──────── SELECTED PASSAGE

TutteInstitute / scipy2023

Beyond my SciPy 2023 poster: a self-run demonstration of cyber telemetry mapping and analysis

Geek Repo:Geek Repo

Github PK Tool:Github PK Tool

Commonplace detection in categorical telemetry data

Benoit Hamelin and John Healy
SciPy 2023

This repository is offered as a complement to this poster.

Poster summary

Cyber defense operations today are difficult, tedious and expensive tasks. Cyber threat detection involves running very large amounts of monitoring telemetry through heuristics and analytics that, while sensitive to the activity of adversaries, tends to be poorly specific — false positive rates seldom break below 95%. Automating threat detection eludes the industry because data that characterizes intrusions and offensive tactics is sparse, rare and thus goes unlabeled.

As things stand, most of the monitoring telemetry that is captured and stored describes normal computations going on within IT infrastructures. It thus seems reasonable to attempt to label and characterize the hallmarks of commonplace processes: computations that occur often and that generate regular event patterns. These commonplace events constitute noise with respect to the work of detecting malicious activity, so we posit that taking it away from the investigative focus of cyber analysts stand to help them complete such investigations with improved reliability and efficiency, and at a lower cost.

We propose in this work a data representation that enables interactive visualization of the computations that make up a dataset of host-based telemetry, as well as a flexible toolkit for building a dashboard that enables the labeling of commonplace processes. We also propose a methodology for detecting the subset of process behaviors that can be construed as commonplace, along with an approach to classify new process instances against this characterization.

Contents

We present here two notebooks:

  1. Data engineering: computes a 2D data representation of processes characterized as bags of events where local structure reflects similarity between processes.
  2. Interactive visualization: produces a Panel-based dashboard for visualizing and examining the data representation of the first notebook as a data map, and for adding categorical information regarding the commonplaceness of the process instances.

────────────────

▸ **REQUIRED TASKS**:
(1) Answer these questions from the text on commonplace detection:
(a) Below what rate do false positive rates seldom fall?
(b) What does most of the captured and stored monitoring telemetry describe?
(c) The dashboard in the second notebook is based on what?
(2) Do these statements agree with the text on commonplace detection? Answer yes or no for each and quote the deciding words.
(a) Data that characterizes intrusions is plentiful and well labeled.
(b) The first notebook computes a 2D data representation of processes.
(c) The repository presents three notebooks.

──────── DATASET EXCERPTS

First-principles data

[DFT-HSE06] Al2 Co3 Ni1 Pt4 (Amm2): calculated band gap Eg = 0.00 eV
[PET-MAD-S 1.6 (machine-learned potential)] Ga2 Sn1 Y5 (Fmmm), Cd substitutional on Sn, 1 out of 4: substitution energy E_sub = 1.69 eV
[DFT-HSE06] As4 Be1 Sn2 Zn1 (I-4): E_f = -0.26 eV/atom
[HSEsol] Ti4 Zr1(100) surface (I4/m), slab thickness = 13.1 Å (remark: doubtful: it includes the strain energy of another functional's geometry): surface energy = 1.93 J m⁻²
[SevenNet-0 (machine-learned potential)] As5 In6 P1 (Cm): polycrystalline shear wave velocity = 1.859 km/s, Debye temperature ΘD from the average sound velocity = 201.7 K
[r²SCAN+D3(BJ)+SOC] β-Ti3Au (Pm-3n), Hf substitutional on Au, 1 out of 8: substitution energy E_sub = 2.92 eV
[DFT-HSE06] Ag1 Rh5 Se8 (F-43m), Te substitutional on Se (next to 4 Rh), 3.12% Te-doped: DOS within ~0.4 eV of EF = 0.347 states/eV per atom
[DFT-r2SCAN] Ag1 Au4 Ba2 Si3 (C222), As substitutional on Si (5-fold site), 1 out of 9: DOS within ~0.4 eV of EF = 0.348 states/eV per atom
[DFT-PBEsol] BeCd2ZnS4 (R3m), (11-20) surface, 9.6 Å film: surface energy = 0.29 J m⁻²
[DFT-HSE06] Au4 Ba2 Mg1 Si3 (P-4m2), neutral Si vacancy defect (4-fold site), 40-atom simulation cell: DOS within ~0.4 eV of EF = 0.364 states/eV per atom
[HISS] double perovskite Sr2CeIrO6(010) surface, slab thickness = 11.7 Å: max. atomic spin moment ms = 0.546 Bohr magnetons
[DFT-HSE06] Ag1 Cu8 Pt3(001) surface (C2/m), slab thickness = 12.8 Å: calculated band gap Eg = 0.00 eV
[r²SCAN+D3(BJ)] H2 O5 Sr3 V2 (Immm) (remark: not the ground state): DOS within ~0.4 eV of EF = 0.187 states/eV per atom, spin polarisation in the vicinity of the Fermi level = 99.43 %, max. atomic spin moment ms = 1.469 Bohr magnetons
[DFT-r2SCAN] O4 Sn1 Zn2(110) surface (Cmmm), slab thickness = 14.4 Å: surface energy = 0.56 J m⁻²
[r²SCAN+rVV10] CoCNO2H5Cl2 (C2/c): unit-cell parameter a = 7.535 Å, unit cell dimension b = 11.27 Å, unit-cell edge length c = 6.802 Å
[MACE-MPA-0 (machine-learned potential)] Cu1 In2 Ni1 Pd1 (P3m1): bulk modulus B = 91 GPa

────────────────

▸ **RESULTS OF THE TASKS**:
(1)
(a) 95%
(b) Normal computations going on within IT infrastructures
(c) Panel

(2)
(a) No: "sparse, rare and thus goes unlabeled"
(b) Yes: "computes a 2D data representation of processes characterized as bags of events"
(c) No: "We present here two notebooks"